▶ **What needs to be done**: Your answer is the line containing "Ge6 S1 Se6 Sn2" plus every line after it to the end of the data below, transcribed exactly and with nothing else.

▶ **Input**:
————————
Crystal & Space group & Case & Method & Remark & Result & experiment \\
\hline
Ca3SnNb2O9 & P-3m1 & - & DFT-HSE06 & - & density of states N(E) averaged over approximately E_F ± 0.4 eV 0.240 states/eV per atom & - \\
Ba2SnSe2S2 & P21/m & - & DFT-HSE06 & - & calculated E_g 2.8 eV & - \\
MgCd2Te3 & Cm & Cm order & DFT-PBEsol & - & mean atomic volume 34 A^3/atom & - \\
Pd3 Si4 & R3̄m & under biaxial strain of +2.4% in the (0001) plane & PET-MAD-S 1.6 (machine-learned potential) & - & mean atomic volume 16 A^3/atom & - \\
MoBr4 & C2/m & -0.8% uniaxial strain along [001] & r2SCAN+rVV10 & - & mean atomic volume 27 A^3/atom & - \\
Ca2 Ir4 Si3 Ta1 & P4̄m2 & - & DFT-HSE06 & - & incompressibility 163 GPa & - \\
In2PAs & P3m1 & - & PET-MAD-S 1.6 (machine-learned potential) & - & mean atomic volume 27 A^3/atom & - \\
Cl4 K1 La1 & P4/mmm & - & PET-MAD-S 1.6 (machine-learned potential) & - & G_Hill 14.15 GPa; Young's modulus (Voigt–Reuss–Hill average) 36.63 GPa; elastic constant C11 63.22 GPa; elastic constant C12 33.23 GPa; elastic constant C13 12.86 GPa; elastic constant C33 38.84 GPa & - \\
H4 Mg1 Tl2 & I4/mmm & - & DFT-r2SCAN & without LO-TO splitting & highest phonon wavenumber at q = 0 (without LO–TO splitting) 1254 cm⁻¹ & - \\
HfGeO4 & I-4m2 & - & DFT-r2SCAN & - & mean atomic volume 12 A^3/atom & HfGeO4 (I41/a): volume = 10.34 Å³/atom (diffraction) \\
O4 Ta1 Ti1 & P2₁/c & - & M06-SX & - & calculated E_g 2.4 eV & - \\
La1 Li5 & F4̄3m & - & DFT-HSE06 & - & density of states N(E) averaged over approximately E_F ± 0.2 eV 0.474 states/eV per atom; G_Hill 8.64 GPa; Young's modulus (Voigt–Reuss–Hill average) 22.28 GPa; elastic constant C11 28.89 GPa; elastic constant C12 12.08 GPa; elastic constant C44 8.79 GPa & - \\
potassium metaniobate & Pm3̄m & - & MVS & doubtful & hole effective mass (harmonic mean over directions) 1.453 m0 & - \\
zirconium trisulphide & Cmcm & uniaxial strain ε = +1.5% along [001] & HSE06+D3 & - & lattice constant a 5.105 angstrom; unit-cell parameter b 18.44 angstrom; c 3.675 angstrom; crystal density 3.598 g cm⁻³; average nearest-neighbour interatomic distance 2.327 angstrom; minimum distance from Zr to its nearest neighbors 2.605 angstrom & unstrained ZrS3 (monoclinic, P21/m): density = 3.66 g/cm³ (298 K) \\
C₆H₂B₂Cl₂Se₄ & P1̄ & under biaxial strain of -3% in the (001) plane & rVV10 & - & strain energy 1.311 meV per atom; half-trace of the in-plane stress tensor (compression negative) -0.392 GPa & - \\
anatase titanium(IV) oxide & - & under biaxial strain of -3% in the (001) plane & DFT-PBEsol & - & mean atomic volume 11 A^3/atom & unstrained TiO2 (I41/amd): volume = 11.37 Å³/atom (298 K, diffraction) \\
Ge1 Mn1 Ru1 & P6₃/mmc & fixed MnCoGe cell & DFT-HSE06 & - & net spin moment 1.2 μB/atom & - \\
Al3 Ge2 Lu3 Ni1 & P6̄2m & - & DFT-PBEsol & - & crystal density 8.397 g cm⁻³; average nearest-neighbour interatomic distance 2.640 angstrom; lattice constant a 6.757 angstrom; c 4.050 angstrom; mean distance between the lutetium site and the 11 closest atoms 3.013 angstrom & - \\
O3 Si1 Sn1 & R3m & - & DFT-PBEsol & - & crystal density 6.497 g cm⁻³; average nearest-neighbour interatomic distance 1.933 angstrom; lattice constant a 5.200 angstrom; c 6.377 angstrom & - \\
Ag2 La3 Ni1 Sn3 & P6̄2m & - & MACE-MPA-0 (machine-learned potential) & without LO-TO splitting & highest phonon wavenumber at q = 0 (without LO–TO splitting) 147 cm⁻¹ & - \\
Ge6 S1 Se6 Sn2 Te1 & Imm2 & - & BLYP & - & calculated lowest direct bandgap 0.617 eV & - \\
Al2 Ba1 O6 Zr1 & I4̄2m & - & MACE-MPA-0 (machine-learned potential) & - & E_form -3.0 eV per atom & - \\
wurtzite zinc monoselenide & P6₃mc & uniaxial strain ε = -0.75% along [11̄00] & optB88-vdW & - & electron effective mass 0.09 m0 & unstrained ZnSe (phase not stated): electron mass = 0.17 m_e (300 K, zincblende and wurtzite not distinguished) \\
Ag2 Pt6 Zn1 & Fmmm & under biaxial strain of +2.4% in the (001) plane & PET-OMAD-S (machine-learned potential) & - & strain energy 11.90 meV per atom; half-trace of the in-plane stress tensor (compression negative) 4.801 GPa & - \\
Bi3 O16 Sb1 V4 & P2 & under biaxial strain of +1.6% in the (100) plane & DFT-r2SCAN & - & longest center-to-vertex distance in the V coordination polyhedron 1.818 angstrom; strain along the (100) plane normal -1.169 % & - \\
V7Ni & I4/mmm & - & MEAM (force field) & - & G_Hill 65.28 GPa; Young's modulus (Voigt–Reuss–Hill average) 174.0 GPa; elastic constant C11 268.7 GPa; elastic constant C12 112.6 GPa; elastic constant C13 136.3 GPa; elastic constant C33 249.4 GPa & - \\
Ag1 Fe2 Mg3 & P4/mmm & - & DFT-PBEsol & without LO-TO splitting & highest phonon wavenumber at q = 0 (without LO–TO splitting) 285 cm⁻¹ & - \\
Nb3MnFe2 & P4/mmm & - & PBEsol+DMFT & - & largest screened d-shell local moment in the paramagnetic phase 0.882 Bohr magnetons; maximum short-time (τ = 0) d-shell moment 1.891 Bohr magnetons; mass enhancement m*/m 2.166 & - \\
CaC4O4 & I41/amd & +1.6% uniaxial strain along [100] & TM & - & calculated lowest direct bandgap 4.136 eV & - \\
Cd1 Hg1 Se1 Te1 & R3m & - & Stillinger-Weber (force field) & - & mean atomic volume 31 A^3/atom & - \\
MgV2O5 & Cmcm & -1.2% uniaxial strain along [001] & DFT-PBEsol & - & electron effective mass 2.34 m0 & - \\
Lu2SbO2 & I4/mmm & - & SevenNet-0 (machine-learned potential) & - & lowest zone-center optical phonon frequency (negative if imaginary) 41.44 cm⁻¹ & - \\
————————
▶ **Written answer**:
Ge6 S1 Se6 Sn2 Te1 & Imm2 & - & BLYP & - & calculated lowest direct bandgap 0.617 eV & - \\
Al2 Ba1 O6 Zr1 & I4̄2m & - & MACE-MPA-0 (machine-learned potential) & - & E_form -3.0 eV per atom & - \\
wurtzite zinc monoselenide & P6₃mc & uniaxial strain ε = -0.75% along [11̄00] & optB88-vdW & - & electron effective mass 0.09 m0 & unstrained ZnSe (phase not stated): electron mass = 0.17 m_e (300 K, zincblende and wurtzite not distinguished) \\
Ag2 Pt6 Zn1 & Fmmm & under biaxial strain of +2.4% in the (001) plane & PET-OMAD-S (machine-learned potential) & - & strain energy 11.90 meV per atom; half-trace of the in-plane stress tensor (compression negative) 4.801 GPa & - \\
Bi3 O16 Sb1 V4 & P2 & under biaxial strain of +1.6% in the (100) plane & DFT-r2SCAN & - & longest center-to-vertex distance in the V coordination polyhedron 1.818 angstrom; strain along the (100) plane normal -1.169 % & - \\
V7Ni & I4/mmm & - & MEAM (force field) & - & G_Hill 65.28 GPa; Young's modulus (Voigt–Reuss–Hill average) 174.0 GPa; elastic constant C11 268.7 GPa; elastic constant C12 112.6 GPa; elastic constant C13 136.3 GPa; elastic constant C33 249.4 GPa & - \\
Ag1 Fe2 Mg3 & P4/mmm & - & DFT-PBEsol & without LO-TO splitting & highest phonon wavenumber at q = 0 (without LO–TO splitting) 285 cm⁻¹ & - \\
Nb3MnFe2 & P4/mmm & - & PBEsol+DMFT & - & largest screened d-shell local moment in the paramagnetic phase 0.882 Bohr magnetons; maximum short-time (τ = 0) d-shell moment 1.891 Bohr magnetons; mass enhancement m*/m 2.166 & - \\
CaC4O4 & I41/amd & +1.6% uniaxial strain along [100] & TM & - & calculated lowest direct bandgap 4.136 eV & - \\
Cd1 Hg1 Se1 Te1 & R3m & - & Stillinger-Weber (force field) & - & mean atomic volume 31 A^3/atom & - \\
MgV2O5 & Cmcm & -1.2% uniaxial strain along [001] & DFT-PBEsol & - & electron effective mass 2.34 m0 & - \\
Lu2SbO2 & I4/mmm & - & SevenNet-0 (machine-learned potential) & - & lowest zone-center optical phonon frequency (negative if imaginary) 41.44 cm⁻¹ & - \\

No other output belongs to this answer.